Where the sales work by the finalists ends, and unethical misrepresentation begins, is hard to tell at this point. Some of it concerns simple math that ought to be easy to agree on.

After the first two, originally planned presentations by the competitors, CH2M Hill and AECOM, Miami-Dade’s selection committee recommended that the county award the project to CH2M Hill, which earned the 552 qualitative points.

AECOM had earned 448 qualitative points.

That much was pretty straightforward.

The number of presentation each competitors was allowed to make turned out to be less straightforward. Originally it was supposed to be just two.

When Miami Mayor Carlos Gimenez (R) ordered a third round of presentations, the winner and runner-up reversed positions and AECOM came out ahead. Gimenez must now decide which company to recommend for the contract.
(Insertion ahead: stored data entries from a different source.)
First-principles data

We ran optB88-vdW//rev-vdW-DF2 on the step in which adsorbed NH3 and adsorbed O react to give adsorbed NH2 and adsorbed OH on Rh(111) (remark: the same calculation in rev-vdW-DF2 missed its lab check; a lower minimum lies just before the saddle) and found that its Ea relative to separately adsorbed reactants is 1.03 eV.
We ran ωB97M-V//ωB97X-D3(BJ) on gaseous MoO2(OMe)2 (name: dimethoxodioxomolybdenum) and found that its Mo 4d weight in the excess-electron MO of the relaxed anion is 64 %, its O 2p weight in the excess-electron MO of the relaxed anion is 24 %, its portion of the geometry-optimised anion's extra-electron orbital falling outside the shells occupied in the free atoms is 5 % and its RMS radius of the excess-electron orbital in the relaxed anion is 1.5 Å.
We ran ωB97M-V//r2SCAN+rVV10 on the reaction Cd* + 2 F* + 2 Al(CH3)3(g) → Cd vacancy + Cd(CH3)2(g) + 2 AlF(CH3)2(g) at a top Cd atom (originally bonded to 7 F) on (111) facet of CdF2 (1.50 nm² slab cell) (remark: r2SCAN+rVV10 missed its lab check on which materials etch) and found that its overall energy of reaction per atom etched is 1.86 eV.
When fluorite-type YH2 (relaxed using the r2SCAN functional) is calculated with r2SCAN+SOC + Boltzmann transport with a constant mean free path (remark: the same calculation in r2SCAN missed its lab check), the ordinary RH (295 K, B → 0) is 0.129 ×10⁻¹⁰ m³/C.
When a C dangling bond (backed by three Si) near the interface of nitrided SiO2 on the polar faces of 4H-SiC (0.9 Å into the 4H-SiC from interface 2, the C face, (000-1), of 4H-SiC against nitrided SiO2, total charge 0, reaction: C• + H2 → C-H + H) is calculated with HSE06 hybrid DFT (remark: one path at one site in one model; this method missed its lab check), the forward activation energy is 0.13 eV, the Ea,rev is 0.12 eV and the reaction energy ΔEr (EFS − EIS) is 0.00 eV.
When MoOCl3* + SiH3* → MoOCl2* + SiH3Cl* on Mo(110) is calculated with RPBE//rev-vdW-DF2 (remark: this method puts whole depositions too far uphill), the surface reaction energy ΔE, each adsorbate in its own cell is 0.18 eV.
We ran PBE0-D3(BJ)//ωB97X-D3(BJ) on gaseous SbCl2(NCO) (name: dichloro(isocyanato)antimony) (remark: not checked against measurements) and found that its vertical IP is 10.69 eV, its first adiabatic ionization energy is 10.09 eV, its EA_vert is 0.55 eV, its adiabatic electron affinity Eea is 1.97 eV and its anion VDE is 3.58 eV.
We ran rev-vdW-DF2 on O in place of one N atom 2.4 Å below the N-terminated ε-TaN(10-11) surface (remark: metastable, as the impurity lies lower away from the site) and found that its O height above the topmost atoms of the clean surface is -2.37 Å, its off-centre displacement of the oxygen atom is 0.02 Å, its distance from the oxygen atom to its nearest tantalum neighbor is 2.05 Å, its O Bader charge is -1.29 e and its largest shift in a host atom's position is 0.06 Å.
We ran rev-vdW-DF2 on Al(CH3CH(CH2)CH3)2F → Al(CH3CH(CH2)CH3)F + CH3CH(CH2)CH3 (all species adsorbed, Al3Ta(110), Al termination) (remark: this method missed its lab check) and found that its barrier height from the adsorbed reactant to the transition state is 0.56 eV and its energy of the activated complex relative to the reactant in the gas phase is -1.36 eV.
We ran harmonic transition-state theory on RPBE//rev-vdW-DF2 on the elementary step C2H4* → CH2CH* + H* on CH-covered Ru(0001) with 9.8 preadsorbed CH per nm² (slab cell with a surface area of 1.02 nm²) (remark: any barrier to entering the layer is left out) and found that its log10 of the probability of reaction per impinging gas molecule at 300 °C, provided the layer does not block it is -8.6.
When an In atom (neighbours O at 2.08, 2.08, 2.16 and 2.29 Å; H at 1.81 Å; nearest metal In at 2.99 Å; 1.81 Å from the defect) at an O vacancy holding one H (charge 0; as H on metal; the missing O was bonded to 3 In; nearest metals In at 1.7 Å, Zn at 2.4 Å, In at 2.5 Å, Zn at 2.5 Å and Zn at 3.2 Å) in indium zinc oxide (amorphous, 2 In per 1 Zn) is calculated with r2SCAN meta-GGA (remark: not checked against measurements; a learned potential made the glass; the structure isn't a minimum in HSE06; it may ionize in a larger cell; this method's Ga and In couplings were 30 to 70% too small in two measured radicals; the isotropic part lacks core polarization; this form is never the stable one in HSE06), the ¹¹⁵In isotropic hyperfine coupling constant is -143 MHz, the ¹¹⁵In hyperfine coupling tensor principal component (smallest in magnitude) is -124 MHz, the ¹¹⁵In hyperfine interaction along the principal axis of second-strongest coupling is -150 MHz and the ¹¹⁵In hyperfine interaction along the principal axis of strongest coupling is -156 MHz.
When Cu on Sn's site in α-SnO (P4/nmm) is calculated with HSE06 hybrid DFT (remark: a lower state may be missing; a further charge may be stable; this method missed its lab check), the highest stable charge state is 0.00 e and the minimum stable charge state is -1 e.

The biggest bone of contention has been the number of Environmental Protection Agency consent-decree clean-up programs on which AECOM has served as prime contractor.

In a presentation to the Mayor’s Advisory Committee, AECOM’s prospective project manager, David Haywood, was asked how many consent decrees AECOM has been the prime on nationally.
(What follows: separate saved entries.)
Simulation summary

| formula | symmetry | theory | result |
|---|---|---|---|
| NaTiP2O7 | P2_1/c | r²SCAN+U shifted to the HSE06 gap | long-wavelength refractive index 1.64; ε_∞ 2.69; n at 589 nm 1.66; optical anisotropy Δn in the long-wavelength limit 0.046; Δn at 589 nm 0.052; Abbe number V_d 48 |
| Ba3GdRu2O9 | P63/mmc | DFT (r2SCAN) | average QTAIM atomic volume of Ba 23.1 Å^3; average QTAIM atomic volume of Gd 13.7 Å^3; average QTAIM atomic volume of Ru 9.9 Å^3; average QTAIM atomic volume of O 13.3 Å^3 |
First-principles data

When Ni$_{4}$SbZr (space group F$\bar{4}$3m) (+2.4% biaxial strain in the (001) plane, other dimensions held) is calculated with SOGGA, the magnetic moment per atom is 0.16 Bohr magnetons per atom.

We ran HSE on NpBr3 (space group P63/m) (+2.4% biaxial strain in the (0001) plane, other dimensions held) and found that its magnetic moment per atom is 1.00 Bohr magnetons per atom.

When Fe3Ir2PdNi6 (space group Pmm2) is calculated with GAM, the magnetic moment per atom is 1.22 Bohr magnetons per atom.

When AuCo$_{2}$PdPt$_{4}$ (space group P4mm) is calculated with HSE12, the magnetic moment per atom is 0.71 Bohr magnetons per atom.

We ran mBJ on Ni$_{2}$O$_{4}$Si spinel (-0.5% uniaxial strain along [111]) and found that its magnetic moment per atom is 0.57 Bohr magnetons per atom.

When Fe$_{4}$NiPt (space group P6/mmm) (+2% biaxial strain in the (0001) plane) is calculated with DFT-LDA, the magnetic moment per atom is 1.48 Bohr magnetons per atom.

We ran AM05 on Al$_{2}$Fe$_{5}$Si (space group Fmmm) and found that its magnetic moment per atom is 0.00 Bohr magnetons per atom.

When Br$_{6}$CsKU (space group F$\bar{4}$3m) is calculated with LDA+U, the magnetic moment per atom is 0.22 Bohr magnetons per atom.

When an isolated sheet of Cl$_{3}$Ti (+4% uniaxial strain along a shortest lattice vector) is calculated with GGA-PBEsol, the magnetic moment per atom is 0.25 Bohr magnetons per atom.

When monoclinic Gd2O3 (space group C2/m) is calculated with GGA-PBEsol, the magnetic moment per atom is 2.80 Bohr magnetons per atom.

When CrAu3 (space group Pm-3m) (-1% biaxial strain in the (001) plane) is calculated with HSE, the magnetic moment per atom is 1.19 Bohr magnetons per atom.

When CsMnSb (space group P4/nmm) is calculated with DD-r2SCANH, the magnetic moment per atom is 0.00 Bohr magnetons per atom.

“It is my recollection,” CH2M Hill’s attorney quotes Haywood as replying, “I’ll ask [AECOM Senior Vice President] Paul [DeKeyser] to correct me if I’m wrong here, but over 20 of these consent decrees we’ve been the actual prime on, if not more.”
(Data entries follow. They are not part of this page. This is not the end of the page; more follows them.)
First-principles data

[Boltzmann equation in r2SCAN+U] murdochite-type Ni₆MnO₈: proportion of κ_lat due to intermode phonon tunnelling at 300 K (Boltzmann transport, r²SCAN+U) = 2.94 %, average frequency-normalised phonon broadening at 300 K from r2SCAN+U Boltzmann transport calculations = 1.59 %
[Boltzmann equation in r2SCAN+U] gamma-Fe₂WO₆: proportion of κ_lat due to intermode phonon tunnelling at 300 K (Boltzmann transport, r²SCAN+U) = 13.48 %, mean phonon Γ/ω (r2SCAN+U, 300 K) = 2.6 %
[Boltzmann equation in r2SCAN+U] NiAsO₃ in P1: proportion of κ_lat due to intermode phonon tunnelling at 300 K (Boltzmann transport, r²SCAN+U) = 4.00 %, average frequency-normalised phonon broadening at 300 K from r2SCAN+U Boltzmann transport calculations = 2.00 %
[Boltzmann equation in r2SCAN+U] CaMnSiO₄ in Pnma: proportion of κ_lat due to intermode phonon tunnelling at 300 K (Boltzmann transport, r²SCAN+U) = 8.62 %, mean phonon Γ/ω (r2SCAN+U, 300 K) = 2.4 %
[Boltzmann equation in r2SCAN+U] alpha-Cu(IO₃)₂: proportion of κ_lat due to intermode phonon tunnelling at 300 K (Boltzmann transport, r²SCAN+U) = 20.00 %, average frequency-normalised phonon broadening at 300 K from r2SCAN+U Boltzmann transport calculations = 3.60 %
[Boltzmann equation in r2SCAN+U] BeGa2O4 in Pnma: proportion of κ_lat due to intermode phonon tunnelling at 300 K (Boltzmann transport, r²SCAN+U) = 5.02 %, lattice thermal conductivity anisotropy κ_max/κ_min at 300 K (r2SCAN+U, BTE) = 1.94, lattice thermal conductivity along the least conductive direction at 300 K (r2SCAN+U) = 7.30 W m-1 K-1, average frequency-normalised phonon broadening at 300 K from r2SCAN+U Boltzmann transport calculations = 1.57 %, orientation-averaged phonon thermal conductivity at T = 300 K from r²SCAN+U Boltzmann transport calculations = 10.76 W m-1 K-1
[Boltzmann equation in r2SCAN+U] Lu₂Mn₂O₇ in Fd3̄m: proportion of κ_lat due to intermode phonon tunnelling at 300 K (Boltzmann transport, r²SCAN+U) = 13.27 %, average frequency-normalised phonon broadening at 300 K from r2SCAN+U Boltzmann transport calculations = 3.00 %
[Boltzmann equation in r2SCAN+U] SrCu(SO₃)₂ in C2/c: proportion of κ_lat due to intermode phonon tunnelling at 300 K (Boltzmann transport, r²SCAN+U) = 12.18 %, mean phonon Γ/ω (r2SCAN+U, 300 K) = 2.7 %
[Boltzmann equation in r2SCAN+U] FeO in C2/c: proportion of κ_lat due to intermode phonon tunnelling at 300 K (Boltzmann transport, r²SCAN+U) = 3.47 %, mean phonon Γ/ω (r2SCAN+U, 300 K) = 3.4 %
[Boltzmann equation in r2SCAN+U] NaCaMnTiSi₂O₈F in P2₁/c: proportion of κ_lat due to intermode phonon tunnelling at 300 K (Boltzmann transport, r²SCAN+U) = 41.00 %, mean phonon Γ/ω (r2SCAN+U, 300 K) = 5.3 %
[Boltzmann equation in r2SCAN+U] CsCuO₂ in Cmcm: proportion of κ_lat due to intermode phonon tunnelling at 300 K (Boltzmann transport, r²SCAN+U) = 5.85 %, lattice thermal conductivity anisotropy κ_max/κ_min at 300 K (r2SCAN+U, BTE) = 10.78, r2SCAN+U BTE phonon thermal conductivity κ_ph in the direction of poorest heat conduction at 300 K = 1.08 W m-1 K-1, average frequency-normalised phonon broadening at 300 K from r2SCAN+U Boltzmann transport calculations = 4.11 %, orientation-averaged phonon thermal conductivity at T = 300 K from r²SCAN+U Boltzmann transport calculations = 4.62 W m-1 K-1
[Boltzmann equation in r2SCAN+U] NiMnSb₂O₆ in C2/c: proportion of κ_lat due to intermode phonon tunnelling at 300 K (Boltzmann transport, r²SCAN+U) = 7.63 %, average frequency-normalised phonon broadening at 300 K from r2SCAN+U Boltzmann transport calculations = 2.01 %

At that point Ch2M HIll’s attorney quotes DeKeyser as saying, “I think it’s about 28. Prime, 28.”

If CH2M Hill’s account of the conversation is accurate, the number 28 is intriguing. CH2m Hill says it participated as prime or sub in 28 EPA-ordered consent decree programs under the Clean Water Act.

CH2M Hill’s attorney, Albert Dotson Jr., wrote to Gimenez that AECOM’s claim about the prime contracts had violated the country’s rules relating to the false statement before a selection committee.

Dotson produced a list of EPA consent decrees under the Clean Water Act, based parttly on information on an EPA website, that shows that CH2M Hill had served as the prime on nine consent decree projects and played a supporting role on 19 others.

Exactly 28 projects, altogether.

AECOM’s representative didn’t want to discuss the details, but said only that the firm was “selected purely by qualifications.”